Lessons We Can Learn from Linux

April 23, 2008 at 6:40 am Leave a comment

Linux is slowly becoming ubiquitous.

By 2013, with the increasing sophistication of cell phones and the inevitable popularity* of mini-laptops like the Eee PC (Asus), Mini-Note (HP), and Cloudbook (Everex), Linux will become a real option for many consumers who will not make the switch from Windows after the purchase. According to ABI Reserach (via Matt Asey blog on CNET), 20% of the mobile market will be running on a Linux-based platform.

Linux in the Park

What once was considered an impossibility, Windows will eventually not be in every computer you turn on.

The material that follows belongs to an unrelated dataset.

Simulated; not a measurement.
{"series": "Wet etching by H₃PO₄, with 3 further water molecules: SiR with three bridges to the cage Si₄(NH)₆", "what_changes": "the group R on the centre", "about": "These values are gathered from the members' own records, and the series may have further members that aren't given here. A pair of members is compared in the methods that have both. The methods disagree on it if two put it in opposite orders, each by more than any stated margin, and it's otherwise too close to tell if one is within that margin. Signs are counted likewise. A percentage is null where the mean size is within the margin. Agreement between methods doesn't show that they're right.", "quantities": [{"quantity": "the free-energy barrier at 25 °C, in kJ/mol, as the largest rise from the separate reactants, their complex or an intermediate", "methods_and_checks": ["Each cluster is a free molecule, whose name gives the bond that breaks after a dash, or as atoms 1 and 2 of its SMILES, and one step's rate isn't a film's etch rate. The functionals' values are def2-TZVPD single points by PySCF 2.15.1, in SMD water unless another continuum is named, on B3LYP-D4's structures, which a learned potential proposed, and with B3LYP-D4's vibrations. Any CCSD(T) is Psi4 1.11's DLPNO, with MP2's correction to the basis limit and ωB97M-V's solvation. The separate reactants are the cluster alone, and the etchant with its waters, each at 1 mol/L but for water, which is pure. These calculations missed their check against measurements. ωB97M-V's barriers are 14 kJ/mol (18%) off on average for molecules in water, and order 50 of 53 clearly different pairs rightly, but its differences are about as far off as the measured ones are large. Against films' etch rates it's 29 kJ/mol (31%) off for Si, Ge and their compounds, and 41 (51%) too low for metals' oxides. It orders only 25 of 35 clear pairs of films rightly, and wrongly makes nitride faster than silica in dilute HF, and Ge slower than Si in H₂O₂."], "members": [{"member": "Si(NH₂)–NH at a corner of the cage Si₄(NH)₆, whose other corners bear H", "note": "Direct.", "ωB97M-V": 17.0, "PBE0-D3(BJ)": 23.8, "r²SCAN-D4": 21.8, "LC-ωPBE-D3(BJ)": 17.3, "ωB97M-V in C-PCM": 19.7}, {"member": "Si(OH)–NH at a corner of the cage Si₄(NH)₆, whose other corners bear H", "note": "Associative.", "ωB97M-V": 10.4, "PBE0-D3(BJ)": 20.3, "r²SCAN-D4": 16.1, "LC-ωPBE-D3(BJ)": 17.9, "ωB97M-V in C-PCM": 13.2}, {"member": "SiF–NH at a corner of the cage Si₄(NH)₆, whose other corners bear H", "note": "Associative.", "ωB97M-V": 24.9, "PBE0-D3(BJ)": 27.9, "r²SCAN-D4": 24.2, "LC-ωPBE-D3(BJ)": 21.0, "ωB97M-V in C-PCM": 34.8}, {"member": "SiH–NH at a corner of the cage Si₄(NH)₆, whose other corners bear H", "note": "Direct.", "ωB97M-V": 15.6, "PBE0-D3(BJ)": 14.2, "r²SCAN-D4": 5.7, "LC-ωPBE-D3(BJ)": 14.4, "ωB97M-V in C-PCM": 20.6}], "agreement": {"margin": 4.0, "all methods": {"on_each_member's_sign": {"agree": 4, "disagree": 0}, "on_each_pair's_order": {"agree": 1, "disagree": 1, "too_close_to_tell": 4}}, "PBE0-D3(BJ) against ωB97M-V": {"on_each_member's_sign": {"agree": 4, "disagree": 0}, "on_each_pair's_order": {"agree": 3, "disagree": 1, "too_close_to_tell": 2}, "mean_difference": 4.58, "mean_absolute_difference_as_percent_of_the_mean_size": 31.1, "mean_absolute_difference_in_changes_between_members_as_percent_of_their_mean_size": 84.0}, "r²SCAN-D4 against ωB97M-V": {"on_each_member's_sign": {"agree": 4, "disagree": 0}, "on_each_pair's_order": {"agree": 3, "disagree": 1, "too_close_to_tell": 2}, "mean_difference": -0.025, "mean_absolute_difference_as_percent_of_the_mean_size": 31.1, "mean_absolute_difference_in_changes_between_members_as_percent_of_their_mean_size": 116.5}, "LC-ωPBE-D3(BJ) against ωB97M-V": {"on_each_member's_sign": {"agree": 4, "disagree": 0}, "on_each_pair's_order": {"agree": 1, "disagree": 0, "too_close_to_tell": 5}, "mean_difference": 0.675, "mean_absolute_difference_as_percent_of_the_mean_size": 19.0, "mean_absolute_difference_in_changes_between_members_as_percent_of_their_mean_size": 79.5}, "ωB97M-V in C-PCM against ωB97M-V": {"on_each_member's_sign": {"agree": 4, "disagree": 0}, "on_each_pair's_order": {"agree": 5, "disagree": 0, "too_close_to_tell": 1}, "mean_difference": 5.1, "mean_absolute_difference_as_percent_of_the_mean_size": 30.0, "mean_absolute_difference_in_changes_between_members_as_percent_of_their_mean_size": 53.0}}}, {"quantity": "the path's highest free energy above the separate reactants at 25 °C, in kJ/mol", "methods_and_checks": ["Each cluster is a free molecule, whose name gives the bond that breaks after a dash, or as atoms 1 and 2 of its SMILES, and one step's rate isn't a film's etch rate. The functionals' values are def2-TZVPD single points by PySCF 2.15.1, in SMD water unless another continuum is named, on B3LYP-D4's structures, which a learned potential proposed, and with B3LYP-D4's vibrations. Any CCSD(T) is Psi4 1.11's DLPNO, with MP2's correction to the basis limit and ωB97M-V's solvation. The separate reactants are the cluster alone, and the etchant with its waters, each at 1 mol/L but for water, which is pure. These calculations missed their check against measurements. ωB97M-V's barriers are 14 kJ/mol (18%) off on average for molecules in water, and order 50 of 53 clearly different pairs rightly, but its differences are about as far off as the measured ones are large. Against films' etch rates it's 29 kJ/mol (31%) off for Si, Ge and their compounds, and 41 (51%) too low for metals' oxides. It orders only 25 of 35 clear pairs of films rightly, and wrongly makes nitride faster than silica in dilute HF, and Ge slower than Si in H₂O₂."], "members": [{"member": "Si(NH₂)–NH at a corner of the cage Si₄(NH)₆, whose other corners bear H", "ωB97M-V": 8.9, "PBE0-D3(BJ)": 3.6, "r²SCAN-D4": 5.2, "LC-ωPBE-D3(BJ)": -0.7, "ωB97M-V in C-PCM": 19.0}, {"member": "Si(OH)–NH at a corner of the cage Si₄(NH)₆, whose other corners bear H", "ωB97M-V": -2.8, "PBE0-D3(BJ)": -8.8, "r²SCAN-D4": -10.7, "LC-ωPBE-D3(BJ)": -8.5, "ωB97M-V in C-PCM": -0.3}, {"member": "SiF–NH at a corner of the cage Si₄(NH)₆, whose other corners bear H", "ωB97M-V": 24.9, "PBE0-D3(BJ)": 22.3, "r²SCAN-D4": 22.0, "LC-ωPBE-D3(BJ)": 17.6, "ωB97M-V in C-PCM": 34.8}, {"member": "SiH–NH at a corner of the cage Si₄(NH)₆, whose other corners bear H", "ωB97M-V": 11.4, "PBE0-D3(BJ)": -2.1, "r²SCAN-D4": -5.1, "LC-ωPBE-D3(BJ)": -0.7, "ωB97M-V in C-PCM": 20.6}], "agreement": {"margin": 4.0, "all methods": {"on_each_member's_sign": {"agree": 1, "disagree": 1, "too_close_to_tell": 2}, "on_each_pair's_order": {"agree": 5, "disagree": 0, "too_close_to_tell": 1}}, "PBE0-D3(BJ) against ωB97M-V": {"on_each_member's_sign": {"agree": 1, "disagree": 0, "too_close_to_tell": 3}, "on_each_pair's_order": {"agree": 5, "disagree": 0, "too_close_to_tell": 1}, "mean_difference": -6.85, "mean_absolute_difference_as_percent_of_the_mean_size": 57.1, "mean_absolute_difference_in_changes_between_members_as_percent_of_their_mean_size": 39.0}, "r²SCAN-D4 against ωB97M-V": {"on_each_member's_sign": {"agree": 2, "disagree": 1, "too_close_to_tell": 1}, "on_each_pair's_order": {"agree": 5, "disagree": 0, "too_close_to_tell": 1}, "mean_difference": -7.75, "mean_absolute_difference_as_percent_of_the_mean_size": 64.6, "mean_absolute_difference_in_changes_between_members_as_percent_of_their_mean_size": 52.6}, "LC-ωPBE-D3(BJ) against ωB97M-V": {"on_each_member's_sign": {"agree": 1, "disagree": 0, "too_close_to_tell": 3}, "on_each_pair's_order": {"agree": 5, "disagree": 0, "too_close_to_tell": 1}, "mean_difference": -8.67, "mean_absolute_difference_as_percent_of_the_mean_size": 72.3, "mean_absolute_difference_in_changes_between_members_as_percent_of_their_mean_size": 25.1}, "ωB97M-V in C-PCM against ωB97M-V": {"on_each_member's_sign": {"agree": 3, "disagree": 0, "too_close_to_tell": 1}, "on_each_pair's_order": {"agree": 5, "disagree": 0, "too_close_to_tell": 1}, "mean_difference": 7.92, "mean_absolute_difference_as_percent_of_the_mean_size": 66.0, "mean_absolute_difference_in_changes_between_members_as_percent_of_their_mean_size": 27.5}}}, {"quantity": "the free energy of the whole reaction with the neutral reagent, between separate molecules with no explicit water at 25 °C, in kJ/mol", "methods_and_checks": ["Each cluster is a free molecule, whose name gives the bond that breaks after a dash, or as atoms 1 and 2 of its SMILES, and one step's rate isn't a film's etch rate. The functionals' values are def2-TZVPD single points by PySCF 2.15.1, in SMD water unless another continuum is named, on B3LYP-D4's structures, which a learned potential proposed, and with B3LYP-D4's vibrations. Any CCSD(T) is Psi4 1.11's DLPNO, with MP2's correction to the basis limit and ωB97M-V's solvation. The separate reactants are the cluster alone, and the etchant with its waters, each at 1 mol/L but for water, which is pure.", "Against eight measured equilibria, ωB97M-V's net reactions are 28 kJ/mol (109%) too favourable for the four in which HF replaces a borate's OH, and 6 (47%) off on average for the rest."], "members": [{"member": "Si(NH₂)–NH at a corner of the cage Si₄(NH)₆, whose other corners bear H", "ωB97M-V": -129.6, "PBE0-D3(BJ)": -139.0, "r²SCAN-D4": -142.7, "LC-ωPBE-D3(BJ)": -139.6, "ωB97M-V in C-PCM": -119.0}, {"member": "Si(OH)–NH at a corner of the cage Si₄(NH)₆, whose other corners bear H", "ωB97M-V": -132.5, "PBE0-D3(BJ)": -139.3, "r²SCAN-D4": -144.5, "LC-ωPBE-D3(BJ)": -140.9, "ωB97M-V in C-PCM": -120.8}, {"member": "SiF–NH at a corner of the cage Si₄(NH)₆, whose other corners bear H", "ωB97M-V": -135.8, "PBE0-D3(BJ)": -142.2, "r²SCAN-D4": -147.6, "LC-ωPBE-D3(BJ)": -144.0, "CCSD(T)": -136.6, "ωB97M-V in C-PCM": -125.8}, {"member": "SiH–NH at a corner of the cage Si₄(NH)₆, whose other corners bear H", "ωB97M-V": -131.1, "PBE0-D3(BJ)": -140.5, "r²SCAN-D4": -144.7, "LC-ωPBE-D3(BJ)": -140.5, "CCSD(T)": -131.8, "ωB97M-V in C-PCM": -121.2}], "agreement": {"margin": 4.0, "all methods": {"on_each_member's_sign": {"agree": 4, "disagree": 0}, "on_each_pair's_order": {"agree": 0, "disagree": 0, "too_close_to_tell": 6}}, "PBE0-D3(BJ) against ωB97M-V": {"on_each_member's_sign": {"agree": 4, "disagree": 0}, "on_each_pair's_order": {"agree": 0, "disagree": 0, "too_close_to_tell": 6}, "mean_difference": -8.0, "mean_absolute_difference_as_percent_of_the_mean_size": 6.0, "mean_absolute_difference_in_changes_between_members_as_percent_of_their_mean_size": null}, "r²SCAN-D4 against ωB97M-V": {"on_each_member's_sign": {"agree": 4, "disagree": 0}, "on_each_pair's_order": {"agree": 1, "disagree": 0, "too_close_to_tell": 5}, "mean_difference": -12.6, "mean_absolute_difference_as_percent_of_the_mean_size": 9.5, "mean_absolute_difference_in_changes_between_members_as_percent_of_their_mean_size": null}, "LC-ωPBE-D3(BJ) against ωB97M-V": {"on_each_member's_sign": {"agree": 4, "disagree": 0}, "on_each_pair's_order": {"agree": 1, "disagree": 0, "too_close_to_tell": 5}, "mean_difference": -9.0, "mean_absolute_difference_as_percent_of_the_mean_size": 6.8, "mean_absolute_difference_in_changes_between_members_as_percent_of_their_mean_size": null}, "ωB97M-V in C-PCM against ωB97M-V": {"on_each_member's_sign": {"agree": 4, "disagree": 0}, "on_each_pair's_order": {"agree": 2, "disagree": 0, "too_close_to_tell": 4}, "mean_difference": 10.6, "mean_absolute_difference_as_percent_of_the_mean_size": 8.0, "mean_absolute_difference_in_changes_between_members_as_percent_of_their_mean_size": null}, "CCSD(T) against ωB97M-V": {"on_each_member's_sign": {"agree": 2, "disagree": 0}, "on_each_pair's_order": {"agree": 1, "disagree": 0}, "mean_difference": -0.75, "mean_absolute_difference_as_percent_of_the_mean_size": 0.6, "mean_absolute_difference_in_changes_between_members_as_percent_of_their_mean_size": 2.1}}}]}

Not only that, but there will be a fairly decent chance that the version that you are working on will be unfamiliar and there will be a varying learning curve.

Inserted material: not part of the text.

["Ga", 0.1667, 0.8333, 0.4676], ["Ga", 0.0, 0.0, 0.4676], ["Ga", 0.1667, 0.3333, 0.4676], ["Ga", 0.3333, 0.6667, 0.4676], ["Ga", 0.3333, 0.1667, 0.4676], ["Ga", 0.5, 0.5, 0.4676], ["Ga", 0.6667, 0.8333, 0.4676], ["Ga", 0.5, 0.0, 0.4676], ["Ga", 0.6667, 0.3333, 0.4676], ["Ga", 0.8333, 0.6667, 0.4676], ["Ga", 0.8333, 0.1667, 0.4676], ["N", 0.1667, 0.6667, 0.4545], ["N", 0.3333, 1.0, 0.4545], ["N", 0.1667, 0.1667, 0.4545], ["N", 0.3333, 0.5, 0.4545], ["N", 0.5, 0.8333, 0.4545], ["N", 0.5, 0.3333, 0.4545], ["N", 0.6667, 0.6667, 0.4545], ["N", 0.8333, 1.0, 0.4545], ["N", 0.6667, 0.1667, 0.4545], ["N", 0.8333, 0.5, 0.4545], ["N", 0.0, 0.8333, 0.4545], ["N", 1.0, 0.3333, 0.4545], ["Ga", 0.1667, 0.6667, 0.4145], ["Ga", 0.3333, 1.0, 0.4145], ["Ga", 0.1667, 0.1667, 0.4145], ["Ga", 0.3333, 0.5, 0.4145], ["Ga", 0.5, 0.8333, 0.4145], ["Ga", 0.5, 0.3333, 0.4145], ["Ga", 0.6667, 0.6667, 0.4145], ["Ga", 0.8333, 1.0, 0.4145], ["Ga", 0.6667, 0.1667, 0.4145], ["Ga", 0.8333, 0.5, 0.4145], ["Ga", 0.0, 0.8333, 0.4145], ["Ga", 1.0, 0.3333, 0.4145], ["N", 0.0, 0.5, 0.4014], ["N", 0.1667, 0.8333, 0.4014], ["N", 0.0, 0.0, 0.4014], ["N", 0.1667, 0.3333, 0.4014], ["N", 0.3333, 0.6667, 0.4014], ["N", 0.3333, 0.1667, 0.4014], ["N", 0.5, 0.5, 0.4014], ["N", 0.6667, 0.8333, 0.4014], ["N", 0.5, 0.0, 0.4014], ["N", 0.6667, 0.3333, 0.4014], ["N", 0.8333, 0.6667, 0.4014], ["N", 0.8333, 0.1667, 0.4014], ["Ga", 0.0, 0.5, 0.3614], ["Ga", 0.1667, 0.8333, 0.3614], ["Ga", 0.0, 0.0, 0.3614], ["Ga", 0.1667, 0.3333, 0.3614], ["Ga", 0.3333, 0.6667, 0.3614], ["Ga", 0.3333, 0.1667, 0.3614], ["Ga", 0.5, 0.5, 0.3614], ["Ga", 0.6667, 0.8333, 0.3614], ["Ga", 0.5, 0.0, 0.3614], ["Ga", 0.6667, 0.3333, 0.3614], ["Ga", 0.8333, 0.6667, 0.3614], ["Ga", 0.8333, 0.1667, 0.3614], ["N", 0.1667, 0.6667, 0.3483], ["N", 0.3333, 1.0, 0.3483], ["N", 0.1667, 0.1667, 0.3483], ["N", 0.3333, 0.5, 0.3483], ["N", 0.5, 0.8333, 0.3483], ["N", 0.5, 0.3333, 0.3483], ["N", 0.6667, 0.6667, 0.3483], ["N", 0.8333, 1.0, 0.3483], ["N", 0.6667, 0.1667, 0.3483], ["N", 0.8333, 0.5, 0.3483], ["N", 0.0, 0.8333, 0.3483], ["N", 1.0, 0.3333, 0.3483], ["H", 0.3333, 1.0, 0.3274], ["H", 0.1667, 0.1667, 0.3274], ["H", 0.3333, 0.5, 0.3274], ["H", 0.5, 0.8333, 0.3274], ["H", 0.6667, 0.6667, 0.3274], ["H", 0.6667, 0.1667, 0.3274], ["H", 0.8333, 0.5, 0.3274], ["H", 0.0, 0.8333, 0.3274], ["H", 1.0, 0.3333, 0.3274], ["Ga", 0.0001,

What does that mean for non-software developers, or production-line-based business?

First, it shows that no matter how powerful a company may seem, there are always chinks in the armor that can be exploited. Microsoft Windows, for all its good features, is really expensive to produce. It does not make sense for Windows to be in every mobile phone as many of the American carriers have chosen to (practically) give away phones for free with a 2-year commitment. A Linux-based OS provides opportunity for those carriers to improve the quality of the experience on their phones without raising prices. Every company in the world has made choices about how to offer their product or service. The key for competitors is to exploit the differences.

Secondly, those who cannot accurately forecast up-and-coming developments in their field will be left behind. This reinforces the fact that you (yes, YOU, my dear reader) need to read the WSJ, need to read a trade publication, need to read about things that are happening outside of the industry, and need to continually improve yourself if you want to compete. There is no law that states that your company WILL make more money in the future. Calculated risk is acceptable and necessary in order to proceed. Understanding the existing and future market is critical in developing that calculation. This is important for companies AND individuals (that is, if you care at all about your career).

*Assuming that the market regulates itself and that there are some crazy government regulations that prevent people from taking advantage of awesomeness or the companies don’t start trying to trick their customers.